SA’s two largest ferrochrome producers, Glencore and Samancor, have shut smelters and cut thousands of jobs in the past two years as their businesses struggle to compete against China.
They argue the possible reduction in jobs in the chrome ore mining industry has to be weighed against losing the entire ferrochrome industry and its 12,000 people, the 6,000 jobs in the domestic anthracite mines that supply reductants to the smelters, and the effect on SA’s only stainless steel producer Columbus Stainless Steel if it had to import more expensive ferrochrome to replace the shuttered domestic supply.
They see SA, which supplies more than 80% of seaborne chrome ore, in a strong position and that the buyers of the material would have to absorb the cost rather than the domestic suppliers.
The ferrochrome producers argue that the tariff is just one measure to keep the industry afloat while more structural fixes are implemented, most notably around electricity supply and costs to keep smelters open and bring output to more than 5-million tonnes a year from 3.6-million tonnes.
It was highly likely that chrome ore producers would absorb as much of the tariff as possible to save their export markets, resulting in job losses among the 7,500 people working at these operations, reduce sales to the detriment of the fiscus and close marginal mines, Anderson said.
While the tariff could bring relief to SA’s ferrochrome producers, which with their 3.6-million tonnes of production are a distant second to China, that benefit would be quickly eroded by double-digit electricity price increases imposed by Eskom.

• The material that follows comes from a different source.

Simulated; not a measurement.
{"formula": "SiO2", "space_group": "P3_221", "property": "a dopant's or impurity's charge states, levels and formation energy", "of": {"defect": "Pb on Si's site"}, "series": ["Guests on Si's site in SiO2 (P3_221)", "Pb on Si's site in different crystals"], "results": {"r²SCAN": {"method": {"name": "r²SCAN supercell at one k-point, searched from several starting structures in PBEsol, corrected for its size, and set against HSE06's band edges, with the energies of the states that are stable or nearly so from a larger supercell of 162 atoms", "program": "VASP 6.6.1 for the supercells and the alignment of the band edges, and our DFT code for the host's permittivities, gap in HSE06 and competing phases, with our own scripts for the search, the relaxations and the size correction", "known_error": "As it's run here, against 16 measured levels of s and p elements on a site (12 in Si or Ge), this method was 0.09 eV off on average, or 7% of the gap (34% at worst), where guessing mid-gap is 31% off. That passed our mark. It gave no value for 2 more. The tests of the method as it's run here weren't blind: the calculation, and our rules for which values count, were refined after results on those cases had been seen, though nothing was fitted to them. Localised holes have come out as much as 0.8 eV too deep, which for Zn in Ga₂O₃ was 108% of the measured depth. Formation energies were checked only for 8 interstitial 3d metals in Si, and were 0.43 eV (16%) from measured ones on average, and mostly too low.", "formation_energies": "They are VASP's, all lowered by 0.14 eV, which is our DFT code's difference from it on single points at a charge of 0, each with its own elements. That is because VASP's PAW files here are lighter."}, "values": {"host_band_gap_in_HSE06_eV": 7.79, "stable_charges": [1, 0, -1, -2], "transition_levels": [{"charges": "+1/0", "rests_on": "the carrier's orbital in the distorted cell without it, which avoids self-interaction", "above_valence_band_eV": 1.21, "below_conduction_band_eV": 6.58, "kind": "hole localised at the defect"}, {"charges": "0/-1", "above_valence_band_eV": 4.64, "below_conduction_band_eV": 3.16}, {"charges": "-1/-2", "above_valence_band_eV": 4.92, "below_conduction_band_eV": 2.87}], "formation_energy_with_fermi_level_at_valence_band_top_eV": {"+1": 1.57, "0": 2.79, "-1": 7.43, "-2": 12.35}, "formation_energy_with_fermi_level_in_mid_gap_eV": 2.79, "growth_for_these_energies": {"favours_the_defect": "most", "chemical_potentials_from_elements_at_0_K_eV": {"Pb": -1.69, "Si": -6.86}, "in_equilibrium_with": ["O₂ gas at 1000 K and 1 bar", "solid PbSiO₃ from the Materials Project"]}, "unpaired_electrons": {"+1": 1, "0": 0, "-1": 1, "-2": 0}, "capture_of_a_carrier": {"charge_before": -1, "captures": "hole", "zero_phonon_line_eV": 4.64, "relaxation_energy_eV": 1.22, "mean_phonon_energy_meV": 82, "huang_rhys_factor": 14.9, "classical_barrier_to_nonradiative_capture_eV": 2.39, "emission_peak_if_radiative_eV": 3.42, "emission_width_at_300_K_eV": 0.78}}, "bader_charges": {"method": "Bader's partition of r²SCAN's density in our DFT code, on VASP's structures and spins, in units of e. They are usually much smaller than formal charges.", "by_the_cell's_charge": {"0": {"guest": 2.21, "atom_that_it_replaces": 3.37, "nearest_neighbours": [{"element": "O", "count": 4, "mean_charge": -1.39, "in_the_perfect_crystal": -1.68}]}, "−1": {"guest": 1.76, "atom_that_it_replaces": 3.37, "nearest_neighbours": [{"element": "O", "count": 4, "mean_charge": -1.46, "in_the_perfect_crystal": -1.68}]}, "−2": {"guest": 1.4, "atom_that_it_replaces": 3.37, "nearest_neighbours": [{"element": "O", "count": 3, "mean_charge": -1.55, "in_the_perfect_crystal": -1.68}]}}}, "second_code": {"method": "Our DFT code repeated the stable states in r²SCAN as single points on VASP's structures and spins, with its own PAW files and its own energies of the elements. It then searched each for a lower electronic state, with the spin free and the atoms held. The structures, the band edges, any change in a larger supercell and any hydrogen-like estimate are taken from the first calculation, so those aren't checked. For a localised carrier only the closed shell at its structure was repeated, since its energy is taken from that.", "levels_above_valence_band": {"(+1/0)": {"VASP_eV": 1.21, "dft_eV": 1.19, "difference_as_percent_of_the_gap": -0.3}, "(0/−1)": {"VASP_eV": 4.64, "dft_eV": 4.61, "difference_as_percent_of_the_gap": -0.4}, "(−1/−2)": {"VASP_eV": 4.92, "dft_eV": 4.92, "difference_as_percent_of_the_gap": 0.0}}, "formation_energy_from_the_elements_in_mid_gap": {"VASP_eV": 8.1, "dft_eV": 7.96, "difference_as_percent": -1.7}, "search_by_charge": {"0": "It found no state more than 0.05 eV lower.", "−1": "It found no state more than 0.05 eV lower.", "−2": "It found no state more than 0.05 eV lower."}}, "g0w0": {"method": "Our DFT code ran G₀W₀ from r²SCAN, without spin–orbit coupling, on the host's own cell, with a k-mesh of 3×3×3, and on the defect's closed shells, with the supercell's 72 sites and one k-point. A closed shell's quasiparticle gives the level with the atoms held, and our own code corrects that for the cell's size, taking its charge as a point. VASP's energy of the relaxation that follows is added where an electron leaves, and subtracted where one arrives. A level that takes several electrons at once is the mean of its steps. These levels weren't converged in the cell's size or checked against measurements, and a d or f level can depend strongly on the functional from which G₀W₀ starts.", "host's_gap_eV": 9.7, "levels": {"(0/−1)": {"r²SCAN's_level_as_percent_of_HSE06's_gap": 60, "G₀W₀'s_level_above_its_valence_band_eV": 5.67, "as_percent_of_its_gap": 58, "steps": [{"from_charge": 0, "to_charge": -1, "G₀W₀'s_level_with_the_atoms_held_eV": 6.95, "r²SCAN's_relaxation_energy_eV": 1.25, "change_in_a_larger_supercell_eV": -0.03}]}, "(−1/−2)": {"r²SCAN's_level_as_percent_of_HSE06's_gap": 63, "G₀W₀'s_level_above_its_valence_band_eV": 5.79, "as_percent_of_its_gap": 60, "steps": [{"from_charge": -2, "to_charge": -1, "G₀W₀'s_level_with_the_atoms_held_eV": 4.22, "r²SCAN's_relaxation_energy_eV": 1.77, "change_in_a_larger_supercell_eV": -0.2}]}}}}, "HSE06": {"method": {"name": "HSE06 supercell at one k-point, with the atoms relaxed from where r²SCAN left them after a search in PBEsol, and also from where the other hybrid did, and corrected for its size, with r²SCAN's changes of energy in a larger supercell of 162 atoms", "program": "Our DFT code, after the semilocal runs in VASP 6.6.1, with our own scripts for the search, the relaxations and the size correction", "known_error": "As it's run here, against 18 measured levels of s and p elements on a site (13 in Si or Ge), this method was 0.08 eV off on average, or 9% of the gap (36% at worst), and mostly too high, where guessing mid-gap is 32% off. That passed our mark. The tests of the method as it's run here weren't blind: the calculation, and our rules for which values count, were refined after results on those cases had been seen, though nothing was fitted to them. It usually binds a localised hole less deeply than the study in r²SCAN does."}, "values": {"host_band_gap_eV": 7.82, "stable_charges": [1, 0, -1, -2], "transition_levels": [{"charges": "+1/0", "above_valence_band_eV": 0.17, "below_conduction_band_eV": 7.65}, {"charges": "0/-1", "above_valence_band_eV": 4.73, "below_conduction_band_eV": 3.09}, {"charges": "-1/-2", "above_valence_band_eV": 4.85, "below_conduction_band_eV": 2.98}], "capture_of_a_carrier": {"charge_before": -1, "captures": "hole", "zero_phonon_line_eV": 4.73, "relaxation_energy_eV": 1.28, "mean_phonon_energy_meV": 88, "huang_rhys_factor": 14.5, "classical_barrier_to_nonradiative_capture_eV": 2.33, "emission_peak_if_radiative_eV": 3.45, "emission_width_at_300_K_eV": 0.82}}}, "DD-RSH-CAM": {"method": {"name":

Eskom’s prices, which have increased more than sixfold in a decade, are the primary reason SA’s ferrochrome industry is not competitive against China and other jurisdictions despite securing chrome ore from its own mines at half the price at which China is buying it from SA, Anderson said.

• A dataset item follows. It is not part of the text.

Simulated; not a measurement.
{"formula": "BaSrTcO4", "space_group": "I4mm", "property": "band gap", "method": {"name": "HSE06, without phonons or spin–orbit coupling", "program": "dft", "known_error": "In our one test on a magnet of a 4d or 5d metal HSE06's gap was about 2 eV wider than the measured one, and in 44 magnetic insulators of 3d metals it missed by 0.7 eV on average."}, "notes": ["Whether the gap is direct is judged in the zone of the magnetic cell, which is twice as large as the crystal's primitive cell and folds its bands.", "Excitations within a partly filled d shell can absorb light far below this gap.", "The remaining notes are on the crystal's structure and ground state.", "r²SCAN can choose the wrong magnetic order, or give one to a crystal that really has none."], "values": {"band_gap_eV": 2.85, "gap_type": "indirect", "least_direct_gap_eV": 3.27}, "structure": {"cell": {"a": 3.978, "c": 13.055}, "sites": [["Ba", "2a", 0, 0, 0], ["Sr", "2a", 0, 0, 0.2912], ["Tc", "2a", 0, 0, 0.6494], ["O", "2a", 0, 0, 0.4892], ["O", "2a", 0, 0, 0.8042], ["O", "4b", 0, 0.5, 0.153]], "relaxed_in": "r²SCAN", "starting_structure": "a calculated one from the Alexandria database"}, "ground_state": {"method": "r²SCAN", "program": "dft", "energy_above_hull_meV_per_atom": 13, "band_gap_eV": 1.55, "magnetic_order": "antiferromagnetic"}, "run_times": {"this_property": ["HSE06 single point with band energies (14 atoms, 36 k-points, bands at 6 k-points, spin-polarised): 72 s on 16 vCPUs (Intel Xeon)."]}}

Chrome SA members, which comprise dedicated chrome miners and big platinum miners such as Sibanye-Stillwater, Anglo American Platinum and Impala Platinum, only heard about the cabinet’s support for the proposed tariff at the end of October when the government released a statement, said Tharisa CEO Phoevos Pouroulis.
Chrome SA has approached the Competition Commission to halt the imposition of the tariff and to engage the government in talks, he said.